Aside from the information gathering, they will also want to confirm the people involved in the project: the project manager, the direct project team, the people who need to be kept in the loop and the person responsible for signing off. Doing this creates clarity and means you will get to a better result faster.

Stage 2: writing and editing

The aim of this part of the process is to make sure you have a powerful piece of work that will deliver on its objectives.

This is the nitty gritty of the project where your copywriter will be writing the project. They will have discussed the timescale with you and will let you know when you can expect the first draft of the work. Most copywriters will deliver the first draft to you in Microsoft Word format or something similar, so it will be easy for you to make comments in as you wish.

Your copywriter will discuss with you the approach the piece needs to take and will also do a great deal of research to confirm the right decisions have been made. It means that the copy they write will speak directly to your target customer.

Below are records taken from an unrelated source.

Values estimated by a neural network for possibly hypothetical materials.

## non-crystalline Al29.7Si9.4O56N4.9
ML-DFT-r2SCAN results
remark: a learned potential made the glass
E_form: -2.89 eV/atom

## Ba12Ag4Pd3(001) surface (Pc, monoclinic)
ML-r2SCAN+rVV10 results
workfunction: 2.39 eV

## CaMnPd4 (F-43m)
ML-DFT-r2SCAN results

This level of research gives you reassurance that this element of the project has been taken care of. It means that when you are reading and assessing copy, you can pay close attention to the nitty gritty of the text such as:

  • accuracy
  • consistency
  • tone of voice
  • legal aspects.

The work put in during the research and discovery phase means it is likely that the first draft will be very close to delivering on its objective. Most copywriters allow for one or two rounds of amends in their price but others will be happy to discuss and amend until you are completely confident it speaks effectively to its target audience.

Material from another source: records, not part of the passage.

{"formula": "Au3Si deposited on amorphous HfO2", "xc": "ML-r²SCAN", "remark": "a learned potential made the glass; this method failed a lab check", "effective workfunction Φ_eff [eV]": 4.25}
{"formula": "Pd3Mo deposited on amorphous HfSiO4", "xc": "ML-r²SCAN", "remark": "a learned potential made the glass; this method failed a lab check", "effective workfunction Φ_eff [eV]": 4.75}
{"formula": "crystalline Zr3Ta deposited on amorphous ZrO2", "xc": "ML-r²SCAN", "remark": "a learned potential made the glass; this method failed a lab check", "effective workfunction Φ_eff [eV]": 3.61}
{"formula": "Sc3Bi deposited on amorphous HfO2, interfacial oxygen 2 nm⁻²", "xc": "ML-r²SCAN", "remark": "a learned potential made the glass; this method failed a lab check", "effective workfunction Φ_eff [eV]": 3.35}
{"formula": "largely disordered Os3Ca deposited on amorphous ZrO2", "xc": "ML-r²SCAN", "remark": "a learned potential made the glass; this method failed a lab check", "effective workfunction Φ_eff [eV]": 3.73}
{"formula": "largely disordered TiTl on amorphous HfO2 with 2 O/nm² between them", "xc": "ML-r²SCAN", "remark": "a learned potential made the glass; this method failed a lab check", "effective workfunction Φ_eff [eV]": 3.74}
{"formula": "Tc3Ni deposited on amorphous ZrO2, interfacial oxygen 4.5 nm⁻²", "xc": "ML-r²SCAN", "remark": "a learned potential made the glass; this method failed a lab check", "effective workfunction Φ_eff [eV]": 4.66}
{"formula": "crystalline W3Ir deposited on amorphous Al2O3", "xc": "ML-r²SCAN", "remark": "a learned potential made the glass; this method failed a lab check", "effective workfunction Φ_eff [eV]": 4.62}
{"formula": "PbTa deposited on amorphous Al2O3, interfacial oxygen 2 nm⁻²", "xc": "ML-r²SCAN", "remark": "a learned potential made the glass; this method failed a lab check", "effective workfunction Φ_eff [eV]": 4.40}
{"formula": "Al3Ir deposited on amorphous ZrO2", "xc": "ML-r²SCAN", "remark": "a learned potential made the glass; this method failed a lab check", "effective workfunction Φ_eff [eV]": 3.65}
{"formula": "Ti3Nb on amorphous ZrO2 with 7 O/nm² between them", "xc": "ML-r²SCAN", "remark": "a learned potential made the glass; this method failed a lab check", "effective workfunction Φ_eff [eV]": 3.71}
{"formula": "MoOs on amorphous ZrO2 with 2 O/nm² between them", "xc": "ML-r²SCAN", "remark": "a learned potential made the glass; this method failed a lab check", "effective workfunction Φ_eff [eV]": 4.31}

Once you have signed off the copy, it moves into the design phase (if this is required). During this phase, your copywriter will be on hand to work closely with your design team to make sure that copy and design and working together in harmony to deliver maximum impact and maximum returns.

Stage three: testing and measuring

The aim of this phase is to measure results and assess how they could be improved.

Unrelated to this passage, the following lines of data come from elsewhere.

ML-r2SCANh predicts that orthorhombic Lu₂O₆W [Pmmn] has a ρ of 9.4 g/cm^3.
ML-r2SCAN+U gives rhombohedral O₃PdSr [R3̄] a largest phonon band gap of 44 cm^-1.
ML-r2SCAN+rVV10 gives tetragonal Ca₂Ge₂Se₁₀Sn₃Sr₃ [P4/mmm] a ratio of absorption cross-section to particle volume for a small sphere suspended in water at wavelengths of 400 to 700 nm of 11.9 μm²/μm³.
ML-r2SCAN+rVV10 gives trigonal AlGaSeSi [P3m1] a F_vib(100 K) of 39.0 meV atom⁻¹.
ML-r2SCAN predicts that orthorhombic Al₆MgZn₅ [Cmmm] has an Im ε_inter at ħω = 1.5 eV of 25.3.
ML-r2SCAN+rVV10 shifted to the HSE06 gap gives tetragonal As₁₄Br₂Cu₂H₁₂N₆ [I4̄2m] a birefringence value (Δn) at λ = 589 nm of 0.200.
ML-r2SCAN gives tetragonal AsFeLa₂Zn [P4/mmm] a bare Drude plasma energy of 2.59 eV.
ML-r2SCAN gives orthorhombic GaNb₂Ni₄Ti₄Zn₃ [Pmmm] an electrical resistivity times electron MFP of 17.4 ×10⁻¹⁶ Ω m².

This phase happens once the project has been launched. Your copywriter will work alongside your analytics team to look at user data and explore improvements that will enhance the results you get. This information be used to inform future projects.

How do you share this information with your copywriter?

Your copywriter will work with you in the way you feel most comfortable. If it’s easiest to chat things over while your copywriter makes notes, then do that. If you want to put together a formal written brief, then do that instead. Copywriters are great listeners and they love reading, so however you want to do it is fine. The most important thing is that you share as much information as you can. Your copywriter will be used to handling confidential information and to distilling the essence of what you say, so there is no need to worry about overloading them or sharing sensitive information. The more information you’re able to share, the better the result.